_Supplied text_.
——
The March to September profit is up 19.3 per cent on the same period of 2013, when it made a profit of 3.2 billion Hong Kong dollars. Cargo volumes have risen by 7.4 per cent from two million tonnes to 2.2 million tonnes in 2014. Revenue for the period was up by 9.3 per cent to eight billion Hong Kong dollars.

Airport Authority Hong Kong (AA) chief executive officer, Fred Lam Tin-fuk says: “We expect that the airport could reach saturation as early as 2016 or 2017. It is crucial that we expand the airport into a three-runway system in order to meet its increasing air traffic demand in the long term.”

Lam also says: “Because air traffic volumes at HKIA is growing at a faster-than-expected rate, we have been working on a number of projects, including the West Apron and the Midfield, to ensure that the airport is well equipped to meet its anticipated medium-term demand.”

AA executive director of finance, William Lo Chi-chung says he is pleased with the airport’s financial performance but is cautious about the future. “We are mindful of the slowing down of retail sales in Hong Kong and the potential increase in interest rates, which might bring adverse impact to the financial performance for the next six months and beyond.”

The West Apron development will offer 28 new parking stands when it is finished by the end of 2014, including four stands for aircraft with longer fuselages such as the Airbus A380 and the Boeing 747-8. The Midfield Concourse will have 20 new aircraft parking stands when the development is completed by the end of 2015.

The Midfield development undergone its topping-out ceremony and AA says it is on target to be completed on time and budget. 

AA chairman, Vincent Lo, says: “The Midfield development shows that we are making immense efforts to cater to HKIA’s intermediate air traffic demand. But our two-runway system is close to reaching its maximum capacity, so the airport’s long term solution rests with expanding into a three runway system.”
——
Using the airport text, explain in one or two sentences why William Lo Chi-chung is cautious about the future despite being pleased with the airport's financial performance.
——
We ran PBEsol ΔSCF on r2SCAN+rVV10 geometries on a C atom (bonded to H and 2 C; one of 5 alike) of intact adsorbed benzaldehyde on TiN(111) with a complete O monolayer at the would-be N positions and 1/3 ML of H bound to O (coverage = 1.08/nm2) (remark: its lab check passed, but had no case like this; an idealized termination; a bond of the surface opens) and found that its core-level C 1s binding energy (from the Fermi level, calibrated to one measured line) is 284.40 eV.
When a C atom (in C10H9Ru; bonded to H, 2 C and Ru, and to Ru of the surface) of the adsorbed product of the step RuCp2 → C10H9Ru* + H* (RuCp2 dissociates at a C-H bond of a ring) on Ru(0001) slab with an ordered (2×2) overlayer of O adatoms in threefold hcp positions (¼ monolayer) (coverage = 0.99/nm2) is calculated with PBEsol ΔSCF on r2SCAN+rVV10 geometries (remark: its lab check passed, but had no case like this; the product may have lower forms), the core-level C 1s binding energy (from the Fermi level, calibrated to one measured line) is 284.47 eV.
When a C atom (bonded to H, 2 C and Ir; C-C 1.44 to 1.53 Å, C-Ir 2.11 Å; one of 4 alike) of gaseous (1,5-cyclooctadiene)(ethylcyclopentadienyl)iridium (Ir(EtCp)(cod)) (isolated molecular species) is calculated with RPBE ΔSCF on r2SCAN+rVV10 geometries (remark: its lab check passed, but lacked some of these elements), the core-level C 1s binding energy (from the vacuum level, calibrated to one measured line) is 289.26 eV and the core-level C 1s binding-energy shift (relative to C bonded to 4 H in gaseous CH4) is -1.58 eV.
When a C atom (in C2H5Zn; bonded to 3 H and C) of reacted ZnEt2 (split into C2H5Zn (on Ir) and C2H5 (on Ir)) on adsorbate-free Ir(111) (coverage = 0.98/nm2) is calculated with r2SCAN ΔSCF on r2SCAN+rVV10 geometries (remark: its lab check passed, but had no case like this; other products may be lower), the core-level C 1s binding energy (from the Fermi level, calibrated to one measured line) is 283.69 eV.
We ran PBEsol ΔSCF on r2SCAN+rVV10 geometries on a C atom (in a molecule with no bond to the surface; bonded to 2 H and 2 C; one of 2 alike) of intact adsorbed BuPO3H2 on a-SiO2 with CH3 bonded to surface Si at 4.1 groups/nm² (coverage = 0.69/nm2) (remark: its lab check passed, but had no case like this; one small patch, and a learned potential made the glass) and found that its core-level C 1s binding energy (from the vacuum level of the adsorbate-free surface, calibrated to one measured line) is 289.82 eV.
When a C atom (in C3H8N; bonded to 3 H and N) of the adsorbed product of the step Hf(NEtMe)4 → Hf(NEtMe)3* + NEtMe* on clean (-111)-oriented monoclinic HfO2 surface (coverage = 0.76/nm2) is calculated with r2SCAN ΔSCF on r2SCAN+rVV10 geometries (remark: its lab check passed, but had no case like this; the product may have lower forms), the core-level C 1s binding energy (from the vacuum level of the adsorbate-free surface, calibrated to one measured line) is 290.10 eV.
We ran PBEsol ΔSCF on r2SCAN+rVV10 geometries on a C atom (bonded to 3 H and C; one of 2 alike) of intact adsorbed acetone on bare (100)-oriented silicon surface with asymmetric dimers in a primitive (2×2) pattern (coverage = 0.85/nm2) and found that its core-level C 1s binding energy (from the vacuum level of the adsorbate-free surface, calibrated to one measured line) is 289.43 eV.
We ran PBEsol ΔSCF on r2SCAN+rVV10 geometries on a C atom (bonded to 3 H and C; one of 2 alike) of gaseous diethylamine (HNEt2) (isolated molecular species) and found that its core-level C 1s binding energy (from the vacuum level, calibrated to one measured line) is 290.58 eV and its core-level C 1s binding-energy shift (relative to C bonded to 4 H in gaseous CH4) is -0.26 eV.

[r2SCAN meta-GGA] In1 Mo1 O3 in P-1: magnetic moment = 0.00 μB/atom
[HSE06 hybrid DFT] Cl1 Cr1 S1 in I4_1/a: calculated least direct gap = 1.86 eV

Calculated properties

Calculations on ordered InSb<sub>0.5</sub>As<sub>0.5</sub> (P-4m2) (P-4m2 ordered phase, 22% dissimilar pairs) with DFT (PBEsol) (remark: doubtful: it includes the strain energy of another functional's geometry) yield an energy per atom referenced to the Pmm2 atomic arrangement of -2.339 meV per atom.
With PBE+D3(BJ), we obtain for ordered WS<sub>1.5</sub>Se<sub>0.5</sub> (Pmn2<sub>1</sub>) an energy per atom referenced to the Pmm2 atomic arrangement of -2.379 meV per atom.
With rigid-ion Morse (force field), we obtain for BaSrTi2O6 (I4mm) (remark: doubtful) an energy per atom referenced to the Pmm2 atomic arrangement of 5.662 meV per atom.
With MACE-MPA-0+D3(BJ) (machine-learned potential), we obtain for Ba<sub>2</sub>ScTaO<sub>6</sub> (P4/mmm) (P4/mmm ordered phase, 33% dissimilar pairs) an energy per atom referenced to the Pmm2 atomic arrangement of 0.194 meV per atom.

Calculated properties

compound; symmetry; case; expt.; functional; result
Ir3RuNi2Sc6; C2/m; -; -; MACE-MPA-0 (machine-learned potential); mean atomic volume 16.5 Å3/atom
ordered Sc0.25In0.5Al0.25N; Cmmm; -; -; MACE-MPA-0 (machine-learned potential); "VRH shear modulus G 106.4 GPa; E_Hill 269.0 GPa; ν (Hill average) 0.264; longitudinal wave velocity of the polycrystalline aggregate 7.175 km/s; transverse wave speed c_T in a polycrystalline solid 4.064 km/s; elastic-constant Debye temperature T_D 595.7 K"
MnC2N2S2; P-1; -; -; rVV10+SOC; magnetic moment 0.00 μ_B/atom
Al3Ru2Ni; P-3m1; -; -; PET-OMat-S (machine-learned potential); heat of formation -0.70 eV/atom
CdHgTe2; P-4m2; at 8 GPa; -; AM05; min. optical phonon freq. at Γ (imag. as negative) -26.81 cm-1
ordered Mg0.5Zn0.5O; P-3m1; at 10 GPa; Mg0.5Zn0.5O (alloy, P63mc): band gap = 4.5 eV (film); hybrid DFT (HSE06); theoretical E_gap 4.04 eV
CdGePAs; R3m; -; -; DFT (PBEsol); bulk modulus B_0 61 GPa
TaNbWMo; I4/mmm; -; -; r2SCAN+SOC; near-Fermi-level density of states (DOS, window half-width ≈ 0.2 eV) 0.641 states/eV per atom
AuCs2As; Cmcm; -0.75% biaxial strain in the (001) plane; -; DD-RSH-CAM; theoretical minimum direct band gap 1.955 eV
TiLi2TeO6; Fm-3m; -; -; DFT (PBEsol); median optical transition energy E_med 6.021 eV
Ag3SO4F; P-43m; at 4 GPa; -; hybrid DFT (HSE06); "unit cell dimension a 4.961 angstrom; volumetric mass density 5.967 g/cm^3; mean nearest-neighbour (NN) spacing 1.913 angstrom; distance from oxygen to the closest atom in its first coordination shell 1.474 angstrom; maximum first-shell O–neighbour separation r_max 1.474 angstrom; ΔV/V -5.566 %"
Zn2Ni6N; Fm-3m; -; -; HISS; theoretical E_gap 0.00 eV
CdBeSe2; C2; -; -; DFT (r2SCAN); "unit cell dimension a 5.534 angstrom; lattice parameter b 5.532 angstrom; lattice parameter c 5.874 angstrom; volumetric mass density 5.160 g/cm^3; mean nearest-neighbour (NN) spacing 2.373 angstrom; Cd–neighbour distance averaged over the 4 closest atoms 2.623 angstrom"
alpha-beryllium monoxide; -; -; band gap = 10.6 eV (wurtzite); SCAN; theoretical E_gap 8.62 eV
Sn2Pb3S3Se2; R3m; at 1 GPa; -; revPBE0+SOC; theoretical E_gap 1.08 eV
MgTi5Al2; Cmmm; -; -; DFT (LDA); mean atomic volume 16.1 Å3/atom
DFT results

rev-vdW-DF2 predicts that La2CBr2 [P-3m1, trigonal] has a cell volume per atom of 28.1 Å3/atom.
PBE gives LaZnSbO [P4/nmm] a cell volume per atom of 21.8 Å3/atom.
r2SCAN predicts that Nb4Co7Ga4 [I-42m] has a cell volume per atom of 13.4 Å3/atom.
r2SCAN+U+rVV10 predicts that LiWN2Cl4 [I-4] has a cell volume per atom of 20.8 Å3/atom.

## RbScZnCl6 (P312, #149)
DFT-HSE06 results
ΔE_f: -1.96 eV/atom

## ZnSiO3 (Amm2)
DFT-HSE06 results
remark: doubtful
hole effective mass m_h* harmonically averaged over directions: 1.777 m_e

## Cd2ZnSe3 (P3m1, #156)
CHGNet 0.3.0 (machine-learned potential) results
min. optical phonon freq. at Γ (imag. as negative): 13.91 cm-1

## MgVFe4 (F-43m, #216), in the unit cell of MgTiFe4
DFT-r2SCAN results
remark: doubtful
min. optical phonon freq. at Γ (imag. as negative): 150.8 cm-1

DFT results

CCO(a) → CO(a) + C(a) on the ruthenium (0001) surface
functional: r²SCAN+rVV10//rev-vdW-DF2
remark: the same calculation in rev-vdW-DF2 missed its lab check
activation barrier from the adsorbed reactant: 0.31 eV

the reaction MoHCp2* → MoH(Cp)* + (Cp)* on Mo(110)
functional: optB88-vdW//rev-vdW-DF2
remark: the same calculation in rev-vdW-DF2 missed its lab check; the saddle has no imaginary mode on a rigid slab
activation barrier from the adsorbed reactant: 0.24 eV

H-transfer step from adsorbed CH2CHCH to the Rh(211) surface, CH2CHCH* → CHCHCH* + H*
functional: optB88-vdW//rev-vdW-DF2
remark: the same calculation in rev-vdW-DF2 missed its lab check
activation barrier from the adsorbed reactant: 0.57 eV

First-principles data

Hf$_2$SnO$_2$S$_4$ (space group P-3m1) by r2SCAN+rVV10 => crystal density 6.23 g/cm³, energy above the convex hull of competing phases 51 meV/atom, cohesive energy (E$_{coh}$) 5.90 eV per atom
* orthorhombic Ba₂O₅RbTa (Immm), cell parameters taken from RbSr₂TaO₅: DSH calculated lowest direct bandgap 6.439 eV
* hexagonal LiZr₃ (P6₃/mmc): PET-OMAD-S (machine-learned potential) K0 72 GPa
* rhombohedral trizirconium tetranitride (R-3m): TASK calculated band gap 1.76 eV; vs measured: Zr3N4 (cubic Th3P4 type, I-43d): band gap = 1.6 eV (direct; spectroscopy combined with theory, soft X-ray spectroscopy)
* tetragonal KLiS₂Zn (I-4m2): DFT-r2SCAN cell parameter a 3.937 angstrom, unit cell dimension c 13.21 angstrom, calculated density 2.847 g cm⁻³, ⟨dNN⟩ 2.587 angstrom
* Pb3Cd2S3Te2 (R3m): DFT-r2SCAN CBM effective mass 0.22 mₑ
* trigonal As₃B₂Ga (P3m1): RPA@r²SCAN E_f -0.05 eV/atom
* BaHSI (P63mc): PET-OMAD-S (machine-learned potential) V/N 32.5 Å^3/atom
* Ta5Al (Cmmm): TM E_f -0.06 eV/atom
* monoclinic RhV (P2/m): r²SCAN+SOC V/N 13.4 Å^3/atom; vs measured: RhV (P4/mmm): volume = 13.58 Å³/atom (diffraction)
* monoclinic Nb₂O₈SiSr (C2/m): HSE12s V/N 14.4 Å^3/atom
* orthorhombic Ga₃IrLa (Fmm2): LAK density of electronic states g(E) within roughly 0.4 eV on either side of the Fermi level 0.515 states/eV per atom
* orthorhombic Cd₃S₂Se (Pmn2₁): PET-OMAD-S (machine-learned potential) E_f -0.61 eV/atom
* Ba2SnGe (Amm2), +0.75% biaxial strain in the (001) plane: DFT-PBEsol density of electronic states g(E) within roughly 0.2 eV on either side of the Fermi level 0.378 states/eV per atom, Fermi-surface average of vF 2.942 10⁵ m/s, energy relative to the unstrained structure 0.678 meV atom⁻¹, ⟨σ∥⟩ (tension positive) 0.450 GPa
* rhombohedral Cl₃InTl (R3): v2-sregTM calculated band gap 2.03 eV
* rhombohedral Al₃NiPt₂ (R3m), biaxially strained by +1% in the (11-20) plane: DFT-PBEsol (remark: without LO-TO splitting) highest optical phonon frequency at Γ 326 cm^-1
* tetragonal BiO₂Y₂ (I4/mmm), uniaxial strain ε = +4.5% along [100]: DFT-HSE06 lowest zone-center optical phonon frequency (negative if imaginary) 55.36 cm^-1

rVV10 gives h-boron nitride ((0001)-plane biaxial strain: +2%, cell clamped out of plane) a mean electron effective mass of 0.54 m_e.
LAK predicts that beta-tin(IV) nitride has a mean electron effective mass of 0.14 m_e.
DFT (r2SCAN) predicts that AlSc3N4 in R-3m has a mean electron effective mass of 0.31 m_e.
DFT (PBEsol) gives InSc6YN8 in C2/m ((001) in-plane biaxial strain of -1.5%) (remark: doubtful: the gap is so narrow that the bands may be inverted) a mean electron effective mass of 0.24 m_e.
DFT (PBE) gives PNb2VO10 in Pm (remark: doubtful) a mean electron effective mass of 3.57 m_e.
DFT (PBEsol) predicts that orthorhombic germanium monosulfide in Pnma ((100) in-plane biaxial strain of +3%) has a mean electron effective mass of 0.30 m_e.
As measured, BaTiO3 (P4mm) has an electron mass of 6.5 m_e (n-type). WC gives barium titanium oxide (BaTiO3) in Pm-3m (keeping the SrTiO3 lattice) a mean electron effective mass of 0.58 m_e.
DFT (PBEsol) predicts that calcite-type lutetium borate ((0001) in-plane biaxial strain of +2%) has a mean electron effective mass of 0.44 m_e.
GLLB-SC gives lithia (Li2O) in Fm-3m (external pressure of 1.5 GPa) a mean electron effective mass of 0.58 m_e.
DFT (PBE) gives AlGa4As5 in R3m (keeping the Ga4AlP5 lattice) (remark: doubtful) a mean electron effective mass of 0.35 m_e.
DFT (PBEsol) predicts that Li8HfO6 in R-3 (remark: doubtful) has a mean electron effective mass of 1.48 m_e.
SCAN gives TiMg2GeO6 in R3 (+0.8% uniaxial strain parallel to [0001]) a mean electron effective mass of 1.51 m_e.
——
_Result of the task_.
He is mindful of the slowing down of retail sales in Hong Kong and of the potential increase in interest rates. These might have an adverse impact on the financial performance for the next six months and beyond.